- [What you should do]: According to the passage on Emacs input methods, how many alternatives can each row of possible characters hold at most?
Top of Supplied passage
An input method is a kind of character conversion designed specifically for interactive input. This section describes input methods that come with Emacs; for native input methods provided by the underlying OS, see Unibyte Editing Mode.
In Emacs, typically each language has its own input method; sometimes several languages that use the same characters can share one input method. A few languages support several input methods.
The simplest kind of input method works by mapping ASCII letters into another alphabet; this allows you to use one other alphabet instead of ASCII. The Greek and Russian input methods work this way.
A more powerful technique is composition: converting sequences of characters into one letter. Many European input methods use composition to produce a single non-ASCII letter from a sequence that consists of a letter followed by accent characters (or vice versa). For example, some methods convert the sequence o ^ into a single accented letter. These input methods have no special commands of their own; all they do is compose sequences of printing characters.
The input methods for syllabic scripts typically use mapping followed by composition. The input methods for Thai and Korean work this way. First, letters are mapped into symbols for particular sounds or tone marks; then, sequences of these that make up a whole syllable are mapped into one syllable sign.
Chinese and Japanese require more complex methods. In Chinese input
methods, first you enter the phonetic spelling of a Chinese word (in
input method chinese-py
, among others), or a sequence of
portions of the character (input methods chinese-4corner
and
chinese-sw
, and others). One input sequence typically
corresponds to many possible Chinese characters. You select the one
you mean using keys such as C-f, C-b, C-n,
C-p (or the arrow keys), and digits, which have special meanings
in this situation.
The possible characters are conceptually arranged in several rows,
with each row holding up to 10 alternatives. Normally, Emacs displays
just one row at a time, in the echo area; (i/j)
appears at the beginning, to indicate that this is the ith row
out of a total of j rows. Type C-n or C-p to
display the next row or the previous row.
Bottom of Supplied passage
Top of Input data
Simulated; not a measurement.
{"what": "The passage of one Hf atom through monolayer 1H-WS₂ with two S vacancies, one in each face and as close as they can be.", "series": ["Metals through monolayer 1H-WS₂ with two S vacancies, one in each face and as close as they can be (the metal changes)", "Hf through openings in monolayer 1H-WS₂ (the opening changes)", "Hf through sheets with two chalcogen vacancies, one in each face and as close as they can be (the sheet changes)"], "method": "Plane-wave PAW DFT in our DFT code, with a smooth cutoff about 330 eV, Gaussian smearing of 0.01 eV, a dipole correction and a search for lower electronic states at each minimum and top. Structures, and every value that names no other method, are from r²SCAN+rVV10 on Γ alone, at its own lattice constant. The values of HSE06+rVV10, rev-vdW-DF2, RPBE are single points at those structures, and not their own minima or saddles. HSE06's rVV10 has our DFT code's own fitted damping. RPBE has no dispersion. Each value under energies includes the change that r²SCAN+rVV10 gave on a Γ-centred 3×3 k-mesh. The periodic cell is neutral, with one guest, and the sheet free-standing, with no substrate, metal film or field. Energies are static, with no zero-point or thermal terms, and with collinear spin and no spin–orbit coupling.", "search": "The learned potential PET-MAD-S 1.6 proposed the structures: it dropped the atom on up to ten spots of each face (or of one, where they're alike) and put it at 16 random places in the sheet, all within 2.4 Å of the defect's middle, and relaxed 11 ways through, of which 3 had their minima relaxed in DFT. The minima and tops given here were then relaxed in r²SCAN+rVV10, with every atom free and the cell fixed, the tops by a climbing elastic band. The atom was also dropped into the widest channel in r²SCAN+rVV10 itself. The path is the lowest over all those hops, which may be joined through copies by symmetry. Hops that looked far lower than the highest weren't climbed. No path was tried on which the atom stays behind in place of one of the sheet's, so a lower route may exist.", "lab_check": "The barriers are unchecked, as we found no measured one for a metal's passage through a known opening. Against related measurements, mostly on supported sheets or bulk crystals, r²SCAN+rVV10 missed two of our marks. Taking a top under the free atom's energy plus 0.3 eV as passable, it gave 4 of 5 reported outcomes (3 of them inferred with DFT's help), but not the only one that was blocked, Au at bilayer silica. For K on graphene it gave a binding 46% (0.46 eV) stronger, and a height just over 7% lower, than those on graphite, against marks of 25% and 7%. It met our marks on 6 bond lengths in graphene's holes (1.2% off on average; 4 are EXAFS fits of N-doped carbon powders) and on adatoms' sites and magnetism (5 of 6 right, but not Co's site).", "known_errors": "The search can miss a lower path or minimum. A second one, with other random starts and twice the effort, moved 5 of 58 random cases' barriers by over 0.1 eV: one down by 0.4 eV (53%), and four up by 8 to 14%. Another learned potential led DFT to a barrier over 0.1 eV lower in 2 of 27 (by 4 to 5%), and to such a deeper minimum in 1 of 28 (by 7% of its binding). Cells about twice as large moved 10 barriers by 0.05 eV on average (1.5% of their mean, but 45% of the smallest), and their binding energies by up to 7%, though the cases that depend most on the k-mesh weren't among them. In 4 cases VASP, on the same structures, differed by up to 0.02 eV in the barrier (at most 8%) and up to 0.13 eV in the binding energy (29% of that one).", "definitions": "A minimum counts if the guest has pulled none of the sheet's atoms from its place and lies within 3.2 Å of the defect's axis, or else only where no other was found. A landing is the lowest such one that an atom dropped from that side relaxed into, which can lie within the sheet, or at which the proposed paths stopped at over 2.1 Å from the middle on that side, if the way from there has the same top. A barrier is the path's top over that landing, so it leaves out the energy to get away again afterwards. The binding energy is the free atom's and the empty sheet's, less that of the deepest minimum that counts, which needn't lie on the path. A height is over the sheet's middle plane, as that lies about the atom. The solid metal is hcp Hf.", "empty_sheet": {"cell": "W27S52", "unstrained_lattice_constant_A": 3.17, "faces_are_alike": true, "widest_straight_channel_radius_to_the_nuclei_A": 1.73, "cell_moment_muB": {"r²SCAN+rVV10": 0.0, "HSE06+rVV10": 0.0, "rev-vdW-DF2": 0.0, "RPBE": 0.0}, "highest_filled_and_lowest_empty_level_from_the_upper_vacuum_eV": {"r²SCAN+rVV10": [-5.91, -4.51], "HSE06+rVV10": [-6.18, -4.34]}, "about": "This is the lowest form that was found from starts near the plain cut. One whose atoms have hopped to other sites could be lower.", "largest_move_as_the_opening_relaxed_A": 0.19}, "free_atom_moment_muB": {"r²SCAN+rVV10": 2.0, "HSE06+rVV10": 2.0, "rev-vdW-DF2": 2.0, "RPBE": 2.0}, "energies": {"barrier_from_above_eV": {"r²SCAN+rVV10": 5.26, "HSE06+rVV10": 5.29, "rev-vdW-DF2": 5.2, "RPBE": 5.5}, "binding_energy_eV": {"r²SCAN+rVV10": 5.87, "HSE06+rVV10": 6.1, "rev-vdW-DF2": 5.62, "RPBE": 4.72}, "top_over_the_free_atom_eV": {"r²SCAN+rVV10": -0.61, "HSE06+rVV10": -0.81, "rev-vdW-DF2": -0.42, "RPBE": 0.78}, "deepest_minimum_over_the_solid_metal_eV": {"r²SCAN+rVV10": 0.82}, "top_over_the_solid_metal_eV": {"r²SCAN+rVV10": 6.08}, "deepest_minimum_over_an_adatom_on_the_perfect_sheet_eV": {"r²SCAN+rVV10": -3.7, "HSE06+rVV10": -4.11, "rev-vdW-DF2": -3.6, "RPBE": -3.39}, "top_over_an_adatom_on_the_perfect_sheet_eV": {"r²SCAN+rVV10": 1.56, "HSE06+rVV10": 1.18, "rev-vdW-DF2": 1.6, "RPBE": 2.11}}, "agreement": {"barrier_from_above": "The 4 functionals span 0.30 eV (6% of r²SCAN+rVV10's value), and agree on the sign.", "binding_energy": "The 4 functionals span 1.38 eV (24% of r²SCAN+rVV10's value), and agree on the sign.", "top_over_the_free_atom": "The 4 functionals span 1.59 eV (261% of r²SCAN+rVV10's value), and differ in sign."}, "rates": {"about": "log₁₀ of the passages a second of an atom at the upper landing, by Arrhenius's law with an assumed, and not calculated, attempt frequency of 10¹³ per second. It leaves out getting away on the far side, and the atom's leaving by easier ways.", "at_100_C": {"r²SCAN+rVV10": -58.0, "HSE06+rVV10": -58.4, "rev-vdW-DF2": -57.2, "RPBE": -61.3, "spread_in_decades": 4.1}, "at_400_C": {"r²SCAN+rVV10": -26.4, "HSE06+rVV10": -26.6, "rev-vdW-DF2": -25.9, "RPBE": -28.2, "spread_in_decades": 2.2}}, "landing_from_above": {"height_A": 1.99, "nearest_neighbours_A": {"W": [2.66, 2.67, 2.67]}, "guest_hirshfeld_moment_muB": 0.0, "guest_bader_charge_e": 1.29, "largest_move_of_a_sheet_atom_A": 0.13, "cell_moment_muB": {"r²SCAN+rVV10": 0.0, "HSE06+rVV10": 0.0, "rev-vdW-DF2": 0.0, "RPBE": 0.0}, "highest_filled_and_lowest_empty_level_from_the_upper_vacuum_eV": {"r²SCAN+rVV10": [-5.23, -3.9], "HSE06+rVV10": [-5.51, -3.69]}}, "top_of_the_path": {"height_A": 0.39, "nearest_neighbours_A": {"S": [2.33, 2.42, 2.49, 2.74], "W": [2.45, 2.78, 2.95, 3.04, 3.27]}, "guest_hirshfeld_moment_muB": 0.0, "guest_bader_charge_e": 1.64, "sheet_bonds_opened": ["S–W from 2.40 to 2.97 Å", "S–W from 2.40 to 4.59 Å", "S–W from 2.40 to 3.92 Å"], "sheet_bonds_made": ["S–W from 3.81 to 2.51 Å", "S–W from 3.81 to 2.47 Å"], "largest_move_of_a_sheet_atom_A": 1.56, "cell_moment_muB": {"r²SCAN+rVV10": 0.0, "HSE06+rVV10": 0.0, "rev-vdW-DF2": 0.0, "RPBE": 0.0}, "highest_filled_and_lowest_empty_level_from_the_upper_vacuum_eV": {"r²SCAN+rVV10": [-5.51, -5.11], "HSE06+rVV10": [-5.77, -4.99]}, "energy_of_bending_the_sheet_alone_eV": 9.59}, "path": {"about": "From above to below, in r²SCAN+rVV10, without the finer mesh. Energies count from the landing from above, and the images' include the smearing's entropy.", "steps": [{"minimum_eV": 0.0, "height_A": 1.99, "nearest_neighbours_A": {"W": [2.66, 2.67, 2.67]}}, {"hop": "not climbed, as it looked far lower than the highest"}, {"minimum_eV": 0.93, "height_A": 0.32, "nearest_neighbours_A": {"S": [2.44, 2.45, 2.53, 2.62], "W": [2.55, 3.1, 3.16, 3.17, 3.18, 3.25, 3.3]}}, {"hop": "climbed", "top_eV": 5.21, "images_height_A": [0.32, 0.56, 0.48, 0.39, 0.04, -0.35, -0.45, -0.55, -0.32], "images_eV": [0.93, 1.49, 4.33, 5.21, 5.03, 5.15, 4.7, 1.69, 0.93], "images_cell_moment_muB": [0, 0, 0, 0, 0, 0, 0, 0, 0], "its_dips_relaxed": [{"minimum_eV": 5.03, "height_A": 0.0, "nearest_neighbours_A": {"S": [2.35, 2.35, 2.61, 2.61], "W": [2.49, 2.72, 2.81, 3.02, 3.21]}}]}, {"minimum_eV": 0.93, "height_A": -0.32, "nearest_neighbours_A": {"S": [2.44, 2.45, 2.53, 2.62], "W": [2.55, 3.1, 3.16, 3.17, 3.18, 3.25, 3.3]}}, {"hop": "not climbed, as it looked far lower than the highest"}, {"minimum_eV": 0.0, "height_A": -1.99, "nearest_neighbours_A": {"W": [2.66, 2.67, 2.67]}}], "crosses_this_far_from_the_axis_A": 2.5, "higher_paths_tops_eV": [5.28, 5.28]}, "structures": {"about": "Cartesian positions in Å, from r²SCAN+rVV10, of the guest and of 24 of the sheet's atoms about its way.", "cell": [[14.265, 8.236, 0.0], [-14.265, 8.236, 0.0], [0.0, 0.0, 17.0]], "empty": ["W 3.12 -1.80 0.00", "W 1.42 0.82 0.00", "S 3.05 0.02 1.56", "S 3.05 0.02 -1.56", "W 4.71 0.92 0.00", "W -1.42 0.82 0.00", "S -1.54 2.64 1.56", "S -1.54 2.64 -1.56", "W 0.00 3.60 0.00", "S 1.54 2.64 1.56", "S 1.54 2.64 -1.56", "S 0.00 5.46 1.56", "S 0.00 5.46 -1.56", "W 3.15 3.62 0.00", "S 4.74 2.74 1.56", "S 4.74 2.74 -1.56", "W -3.12 -1.80 0.00", "S -1.51 -2.65 1.56", "S -1.51 -2.65 -1.56", "W 0.00 -1.64 0.00", "S 1.51 -2.65 1.56", "S 1.51 -2.65 -1.56", "S -3.05 0.02 1.56", "S -3.05 0.02 -1.56"], "landing_from_above": ["Hf 0.01 0.01 1.95", "W 3.14 -1.82 -0.02", "W 1.51 0.87 -0.07", "S 3.06 0.00 1.55", "S 3.14 -0.03 -1.60", "W 4.72 0.91 0.00", "W -1.51 0.87 -0.07", "S -1.53 2.64 1.55", "S -1.55 2.73 -1.60", "W 0.00 3.63 -0.02", "S 1.53 2.64 1.55", "S 1.55 2.73 -1.60", "S 0.00 5.47 1.56", "S 0.00 5.49 -1.56", "W 3.15 3.63 0.00", "S 4.73 2.73 1.56", "S 4.75 2.74 -1.56", "W -3.14 -1.82 -0.02", "S -1.52 -2.65 1.55", "S -1.59 -2.70 -1.60", "W 0.00 -1.74 -0.07", "S 1.52 -2.65 1.55", "S 1.59 -2.70 -1.60", "S -3.06 0.00 1.55", "S -3.14 -0.03 -1.60"], "top_of_the_path": ["Hf 1.85 1.53 0.50", "W 3.37 -1.93 -0.02", "W 1.03 -0.68 -0.17", "S 3.27 -0.12 1.70", "S 3.07 0.08 -1.47", "W 4.79 0.95 0.04", "W -1.33 0.87 0.05", "S -1.51 2.66 1.62", "S -1.42 2.69 -1.47", "W 0.00 3.81 0.15", "S 1.62 3.32 1.99", "S 1.64 2.98 -1.42", "S -0.02 5.68 1.63", "S 0.02 5.55 -1.51", "W 3.25 3.90 0.11", "S 4.80 2.80 1.61", "S 4.73 2.81 -1.50", "W -3.22 -1.90 -0.06", "S -1.83 -2.92 1.63", "S -1.88 -2.95 -1.84", "W -0.49 -2.33 -0.14", "S 1.47 -2.53 1.47", "S 1.56 -2.62 -1.62", "S -3.01 -0.05 1.51", "S -2.96 0.02 -1.52"]}, "run_times": ["relaxation with r²SCAN+rVV10 in our DFT code (3 atoms): 5 s on 8 vCPUs (AMD EPYC).", "starting structures, relaxed by the learned potential PET-MAD-S 1.6 (79 atoms): 45 s on 4 vCPUs (AMD EPYC).", "r²SCAN+rVV10 relaxations in our DFT code, with searches for lower electronic states, 22 runs (79 to 80 atoms): 65 to 337 s each on 16 vCPUs (AMD EPYC).", "a search for resting places and paths, by the learned potential PET-MAD-S 1.6 (80 atoms): 2,419 s on 8 vCPUs (AMD EPYC).", "r²SCAN+rVV10 climbing elastic band in our DFT code, with a search for lower electronic states at its top, 4 runs (80 atoms): 615 to 880 s each on 16 vCPUs (AMD EPYC).", "single points in our DFT code, with searches for lower electronic states, by r²SCAN+rVV10, rev-vdW-DF2, RPBE, 4 runs (1 to 80 atoms): 61 to 612 s each on 16 vCPUs (AMD EPYC).", "HSE06+rVV10 single point in our DFT code, started from r²SCAN+rVV10's, with searches for lower electronic states, 4 runs (1 to 80 atoms): 17 to 31 s each on one H200.", "single points in our DFT code, with searches for lower electronic states, by r²SCAN+rVV10 (79 atoms): 230 s on 16 vCPUs (AMD EPYC).", "r²SCAN+rVV10 relaxation of the solid metal in our DFT code (2 atoms): 21 s on 8 vCPUs (AMD EPYC)."]}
Bottom of Input data
- [The answer]: Up to 10 alternatives.